What’s next for US’ Asia- Pacific strategy?
The Barack Obama administration’s effort in the rebalance to the Asia- Pacific region is officially dead, Acting Assistant Secretary of State Susan Thornton was quoted as saying by the media last week. “This [ Donald Trump’s] administration will have its own formulation,” Thornton claimed.
The rebalancing strategy was put forward at a time when the US was witnessing decreasing clout in the Asia-Pacific region. Although the strategy has attracted a great deal of attention, it also contributed to a number of regional problems. While the US claims to provide security to its allies in the region, such as South Korea and Japan, the country, with ebbing influence, has fewer economic investments in the region. Despite the fact that the Obama administration attempted to attach great importance to the Asia- Pacific, the country has been struggling to allocate adequate budgets to the region given its domestic woes in healthcare, the job market and the financial sector.
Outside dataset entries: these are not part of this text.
Calculated properties

Q: What does PET-OMat-S (machine-learned potential) give for a neutral Sr-site vacancy in triclinic I4Sr in P-1 (30-atom cell, Sr-rich growth conditions)?
A: The formation energy is 6.21 eV.

Q: What does r²SCAN+SOC give for a neutral S-site vacancy (site 2 of 8) in a sheet of Mo4S8Se2Ti (30-atom supercell, elemental reference states) (remark: doubtful: it includes the strain energy of another functional's geometry)?
A: The formation energy is 2.81 eV.

Q: What does PBEsol give for a neutral S-site vacancy (site 3 of 3) in monoclinic FeMn2S4 in Cm (28-atom supercell, elemental reference states)?
A: The formation energy is 2.69 eV.

Q: What does PET-OMAD-S (machine-learned potential) give for a neutral Ba vacancy (site 1 of 2) in Ba3YNb2O9 in P-3m1 (30-atom cell, from the pure elements)?
A: The formation energy is 3.45 eV.

Task: estimate the SevenNet-0 (machine-learned potential) result for a neutral N-site vacancy (site 3 of 3) in rhombohedral ordered Sc0.8In0.2N in R-3m (30-atom supercell, elemental reference states).
Answer: formation energy 2.02 eV

Task: estimate the BEEF-vdW result for a neutral H interstitial in LaZnSi in I41md (30-atom cell, from the pure elements) (remark: doubtful: it includes the strain energy of another functional's geometry).
Answer: formation energy -0.56 eV

Q: What does r2SCAN give for a neutral Tl vacancy in OsTlCl6 in R-3m (32-atom cell, from the pure elements)?
A: The formation energy is 3.25 eV.

Task: estimate the HSE06 result for the neutral H interstitial in hexagonal AlAu5 in P-62m (36-atom cell, Au-rich growth conditions) (remark: doubtful: it includes the strain energy of another functional's geometry).
Answer: formation energy 1.10 eV

Q: What does r²SCAN+D3(BJ) give for a neutral S-on-Te antisite (site 4 of 4) in monoclinic ordered HfS0.25Se0.75Te in Pm (24-atom supercell, elemental reference states)?
A: The formation energy is -1.22 eV.

Q: What does r²SCAN+rVV10 give for a neutral Ge-on-Ni antisite in BaNiRuGe2 in I-4m2 (25-atom cell, from the pure elements)?
A: The formation energy is 1.75 eV.

Task: estimate the HSE06 result for a neutral Mg-site vacancy in orthorhombic ordered Mg0.5Cd0.5Te in Pmn21 (32-atom supercell, elemental reference states) (remark: doubtful: it includes the strain energy of another functional's geometry).
Answer: formation energy 4.64 eV

Task: estimate the HSE06 result for a neutral Ag-on-Ga antisite (site 2 of 3) in tetragonal AgGa8Mg2 in P4/mmm (33-atom supercell, elemental reference states) (remark: doubtful: it includes the strain energy of another functional's geometry).
Answer: formation energy -0.15 eV

Q: What does r²SCAN+D3(BJ) give for a neutral Ti-on-vanadium antisite (next to 4 Ti and 4 V) in cubic IrTiV2 in F-43m (32-atom supercell, elemental reference states)?
A: The formation energy is 0.15 eV.

Q: What does vdW-DF-C09 give for a neutral Au-site vacancy in orthorhombic Al3Au2Hf2IrZr in Amm2 (36-atom supercell, elemental reference states) (remark: doubtful: it includes the strain energy of another functional's geometry)?
A: The formation energy is 3.34 eV.

Task: estimate the PBEsol result for the neutral Li interstitial in monoclinic CGe5Si2 in Cm (32-atom supercell, elemental reference states) (remark: doubtful: it relaxed to a cell whose proportions differ from the given one's by over 8%).
Answer: formation energy -0.05 eV

Q: What does PBEsol give for a neutral Te vacancy (site 2 of 2) in LaCu2BiO2Te2 in P4mm (32-atom cell, from the pure elements)?
A: The formation energy is 2.42 eV.

Task: estimate the r²SCAN+SOC result for a neutral Te-on-Ir antisite in monoclinic IrLa4PdTe2 in P2/m (32-atom supercell, elemental reference states) (remark: doubtful: it includes the strain energy of another functional's geometry).
Answer: formation energy -2.05 eV

Q: What does r²SCAN+rVV10 give for a neutral S-site vacancy in orthorhombic SSeW in Pnnm (24-atom supercell, elemental reference states) (remark: doubtful: it includes the strain energy of another functional's geometry)?
A: The formation energy is 3.69 eV.

Q: What does HSE06 give for a neutral La-site vacancy in tetragonal Ir2LaTa2 in I4/mmm (25-atom supercell, elemental reference states) (remark: doubtful: it includes the strain energy of another functional's geometry)?
A: The formation energy is 4.57 eV.

Task: estimate the r²SCAN+rVV10 result for the neutral N interstitial in tetragonal CaCuNiSi2 in I-4m2 (25-atom supercell, elemental reference states).
Answer: formation energy -0.97 eV

Task: estimate the BLYP result for a neutral Sn vacancy in MnSn2SbO8 in Cmmm (24-atom cell, from the pure elements) (remark: doubtful: it includes the strain energy of another functional's geometry).
Answer: formation energy 4.61 eV

Task: estimate the optPBE-vdW result for a neutral Hf-on-Ti antisite (site 1 of 4) in trigonal ordered Hf0.5Ti4.5Ge3 in P312 (32-atom supercell, elemental reference states) (remark: doubtful: it includes the strain energy of another functional's geometry).
Answer: formation energy -0.03 eV

Task: estimate the r²SCAN+SOC result for a neutral Cu vacancy (next to 4 Ag and 8 Cu) in PtAgCu6 in P4/mmm (32-atom cell, from the pure elements).
Answer: formation energy 0.79 eV

Task: estimate the r²SCAN+D3(BJ) result for a neutral Mo vacancy in MoRu4Al3 in P4/mmm (32-atom cell, from the pure elements).
Answer: formation energy 4.22 eV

The rebalancing strategy has intensified tensions in the Asia-Pacific region. The South China Sea, calm waters in the past, has become an area of conflict after the Philippines was instigated by the US to launch an arbitration case against China last year. The Sino-Japanese tensions over the Diaoyu Islands have also been ramping up. Then US defense chief Ash Carter reaffirmed with his Japanese counterpart Tomomi Inada in December that the bilateral security treaty between the US and Japan covers the defense of the Diaoyu Islands. Washington has also exploited the Taiwan question to gain more bargaining chips with Beijing.
It is still hard to predict Trump’s Asia- Pacific policy at the current stage. Trump began his effort to dismantle Obama’s legacy and withdrew from the Trans- Pacific Partnership right after he took office. But at the same time, Trump may inherit his predecessor’s strategic security policies. For instance, Trump will continue to attach great importance to North Korea’s nuclear issue. Although he argued earlier on his campaign trail that Japan and South Korea should pay a greater share of the cost of US deployment, he later pledged his commitments to defending US allies in the region. The US will always be with South Korea “100 percent,” Trump promised Seoul on Pyongyang’s nuclear issue in January. But there may be a change in the significance of the security issues under Trump. The new administration is expected to focus more on North Korea’s nuclear crisis than the South China Sea disputes, and more on Northeast Asia than Southeast Asia. Trump also proposed to improve ties with Moscow, and major power game may carry more weight in Trump’s Asia policy. The Sino- US relationship after Trump abolished the strategy of rebalancing to the Asia- Pacific region, which is widely believed as a tool to counter Beijing, is another focus point. Trump provoked Beijing’s one- China policy earlier, but the bilateral relationship has seen an upward trend after the first phone conversation between Trump and Chinese President Xi Jinping in February. Fluctuations in the Sino- US relationship are normal, especially during the first two months of Trump’s term, and time is needed for the two countries to strengthen coordination for the new type of great- power relations. The Trump administration is expected to focus more on trade and economic issues in the Sino- US relations. Some Western scholars worry that as Trump has not nominated anyone to fill the Asia- Pacific policy jobs at the Pentagon or the White House, the “policy vacuum” may be seized by China as an opportunity to take the initiative in the Asia- Pacific affairs. These concerns are not necessary. China has no intention to dominate the region, and it is hoped that the two countries can have more frequent and extensive cooperation in the region with mutual benefits under the Trump administration.